First of all, the restaurant was packed. A good sign–there was a considerable lineup and an eclectic mix of clientele. I think of it as a good sign when there’s a diverse clientele since it usually means that the food is universally appealing and not just catering to a certain crowd. That day there were some middle-aged couples, a forty-something mother with her three preteen children and a hipster couple. Cindy and I immediately joined the lineup and perused the menu (helpfully and clearly displayed as seen here) while we waited. We ordered our sandwiches (and, in Cindy’s case, some salad), and sat down beside other hungry diners. This definitely isn’t the place to go if you enjoy your privacy–we were literally brushing elbows with strangers. It was a little uncomfortable if you’re claustrophobic like I am, but the atmosphere is definitely an enjoyable one.

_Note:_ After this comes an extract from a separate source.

# Neural-network predictions for real and hypothetical materials (not calculations)

When the In0.9375Ga0.0625As0.9375Sb0.0625/In0.625Al0.3125Ga0.0625P interface (substrate: GaAs(001)) is calculated with ML-HSE06 + SOC (remark: this method failed a lab check), the electron barrier from the first layer into the second is 0.90 eV. We ran ML-HSE06 + SOC on In0.5625Al0.0625Ga0.375As/Zn0.4375Cd0.3125Mg0.25Se on Zn0.3125Cd0.6875Se(001) (remark: this method failed a lab check) and found that its electron barrier from the first layer into the second is 0.48 eV. When In0.1875Al0.625Ga0.1875As/AlAs0.1875P0.8125 on GaAs(001) is calculated with ML-HSE06 + SOC (remark: this method failed a lab check), the electron barrier from the first layer into the second is -0.53 eV. We ran ML-HSE06 + SOC on the InAs1−xSbx (x = 0.0625)/In0.3125Al0.6875As0.875Sb0.125 interface (substrate: InP(001)) (remark: this method failed a lab check) and found that its electron barrier from the first layer into the second is 0.94 eV. When the Al0.0625Ga0.9375As0.3125P0.6875/InxGa1−xP (x = 0.75) interface (substrate: GaAs(001)) is calculated with ML-HSE06 + SOC (remark: this method failed a lab check), the electron barrier from the first layer into the second is -0.23 eV. We ran ML-HSE06 + SOC on Al0.9375Ga0.0625As0.5P0.5/GaP on AlP0.8125Sb0.1875(110) (remark: this method failed a lab check) and found that its electron barrier from the first layer into the second is 0.24 eV. We ran ML-HSE06 + SOC on the ZnxCd1−xSe (x = 0.3125)/InxAl1−xP (x = 0.75) interface (substrate: AlP0.6875Sb0.3125(001)) (remark: this method failed a lab check) and found that its electron barrier from the first layer into the second is 0.65 eV. When the AlxGa1−xAs (x = 0.0625)/In0.0625Ga0.9375Sb0.75P0.25 interface (substrate: GaAs(110)) is calculated with ML-HSE06 + SOC (remark: this method failed a lab check), the electron barrier from the first layer into the second is 0.00 eV. When In0.75Ga0.25As/In0.1875Al0.75Ga0.0625As on InP(001) is calculated with ML-HSE06 + SOC (remark: this method failed a lab check), the electron barrier from the first layer into the second is 0.92 eV. When the InxAl1−xSb (x = 0.8125)/AlxGa1−xAs (x = 0.5625) interface (substrate: InP(001)) is calculated with ML-HSE06 + SOC (remark: this method failed a lab check), the electron barrier from the first layer into the second is 0.16 eV. We ran ML-HSE06 + SOC on the In0.8125Ga0.1875As0.3125P0.6875/In0.5Al0.5As0.75P0.25 interface (substrate: InP(001)) (remark: this method failed a lab check) and found that its electron barrier from the first layer into the second is 0.44 eV. When the ZnxCd1−xSe (x = 0.4375)/InxAl1−xAs (x = 0.4375) interface (substrate: GaAs(001)) is calculated with ML-HSE06 + SOC (remark: this method failed a lab check), the electron barrier from the first layer into the second is 0.62 eV. We ran ML-HSE06 + SOC on the AlxGa1−xN (x = 0.375)/In0.25Al0.125Ga0.625N interface (substrate: AlN(0001)) (remark: this method failed a lab check) and found that its electron barrier from the first layer into the second is -1.03 eV. When GaSb/Al0.5625Ga0.4375As0.6875Sb0.3125 on In0.125Al0.875Sb(001) is calculated with ML-HSE06 + SOC (remark: this method failed a lab check), the electron barrier from the first layer into the second is -0.03 eV. When the InxGa1−xAs (x = 0.6875)/In0.1875Al0.8125As0.4375Sb0.5625 interface (substrate: In0.25Al0.75Sb(001)) is calculated with ML-HSE06 + SOC (remark: this method failed a lab check), the electron barrier from the first layer into the second is 1.20 eV. We ran ML-HSE06 + SOC on the AlAs/In0.1875Ga0.8125As0.75Sb0.25 interface (substrate: GaAs(001)) (remark: this method failed a lab check) and found that its electron barrier from the first layer into the second is -0.19 eV. We ran ML-HSE06 + SOC on the ZnxCd1−xSe (x = 0.4375)/ZnSe1−xTex (x = 0.75) interface (substrate: GaSb(001)) (remark: this method failed a lab check) and found that its electron barrier from the first layer into the second is 0.81 eV. When the In0.1875Al0.125Ga0.6875As/InxGa1−xP (x = 0.6875) interface (substrate: In0.25Al0.75As(001)) is calculated with ML-HSE06 + SOC (remark: this method failed a lab check), the electron barrier from the first layer into the second is 0.11 eV. We ran ML-HSE06 + SOC on the AlxGa1−xAs (x = 0.375)/AlAs1−xPx (x = 0.625) interface (substrate: GaAs(001)) (remark: this method failed a lab check) and found that its electron barrier from the first layer into the second is -0.50 eV. When the GaAs1−xSbx (x = 0.4375)/AlAs1−xPx (x = 0.6875) interface (substrate: GaAs(001)) is calculated with ML-HSE06 + SOC (remark: this method failed a lab check), the electron barrier from the first layer into the second is -0.39 eV. We ran ML-HSE06 + SOC on the Zn0.8125Cd0.1875S0.125Te0.875/In0.4375Ga0.5625As0.25P0.75 interface (substrate: Zn0.125Cd0.875Se(001)) (remark: this method failed a lab check) and found that its electron barrier from the first layer into the second is -0.73 eV. When the GaAs1−xPx (x = 0.9375)/ZnxCd1−xS (x = 0.4375) interface (substrate: GaAs(001)) is calculated with ML-HSE06 + SOC (remark: this method failed a lab check), the electron barrier from the first layer into the second is -0.36 eV. When the AlAs1−xSbx (x = 0.375)/InAs interface (substrate: MgS(110)) is calculated with ML-HSE06 + SOC (remark: this method failed a lab check), the electron barrier from the first layer into the second is -0.51 eV. We ran ML-HSE06 + SOC on the In0.1875Ga0.8125As0.625Sb0.375/MgSe interface (substrate: InP(001)) (remark: this method failed a lab check) and found that its electron barrier from the first layer into the second is 0.71 eV.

Cindy opted for the Porchetta–savoury, fatty pork with salsa verde. Within minutes, her skepticism about Meat & Bread vanished. The bread had subtle hints of sourdough flavour, but wasn’t overbearing. She felt that the bread was soft and chewy, and complemented the meat well. And the pork–it was crispy, tender, and flavourful, and a little reminiscent of Chinese barbecue pork, but not in a bad way. The salsa verde just improved an already delicious sandwich, adding hits of garlic and herbs. I don’t normally gush about much of anything (well, except my tendency to act like a little girl whenever I see Andrew Garfield), but this was one amazing sandwich.
I debated for a while but ultimately decided on the Lamb Shoulder, which was the daily special. I’m a sucker for any kind of special–I always feel like that if something is the daily special, then that day is the only time I can get it (even though clearly this is not the case). Plus, I love lamb–if I see it on a menu, I will usually order it (same goes for duck). In any case, the lamb here was a great choice–it was tender, juicy and meaty. Although gamy (which is expected from lamb), the meat was also fatty and rich. Still, I didn’t tire of the richness as I usually do. The crunch from the greens kept the sandwich from being monotonous and mushy, and the bread was similarly subtle but delicious. I’m not a huge fan of sandwiches but this one was a winner.
Two items is not nearly enough to comprise an entire blog entry. So, bless her heart, Cindy ordered the Quinoa Salad as well. This was my first time having quinoa (and my first time saying the word itself correctly as well). I tend to shy away from anything healthy, but the quinoa was light, fresh, and not too mushy. The flavours and consistency were both well brought out by the preparation. The strongest flavour present was that of apples–light, crisp, sweet and refreshing.I thought this was a perfect complement to the sandwiches we’d had, which didn’t feel healthy (but were delicious all the same)–in comparison to our rich, heavy sandwiches, the quinoa was deliciously light and refreshing.
So thank you to Meat and Bread for reversing my thoughts on sandwiches. I’ve always had an aversion to sandwiches (so much so that when I brought one for lunch one day, Pickles immediately declared me to be an impostor)–I avoid Subway and Quizno’s like the plague. But Meat and Bread. Any good restaurant is one that only has a few menu items–after all, doesn’t this mean that they focus on being exceptional at a few things rather than having a broad but weak range? Although Meat and Bread isn’t for everyone, I was definitely won over.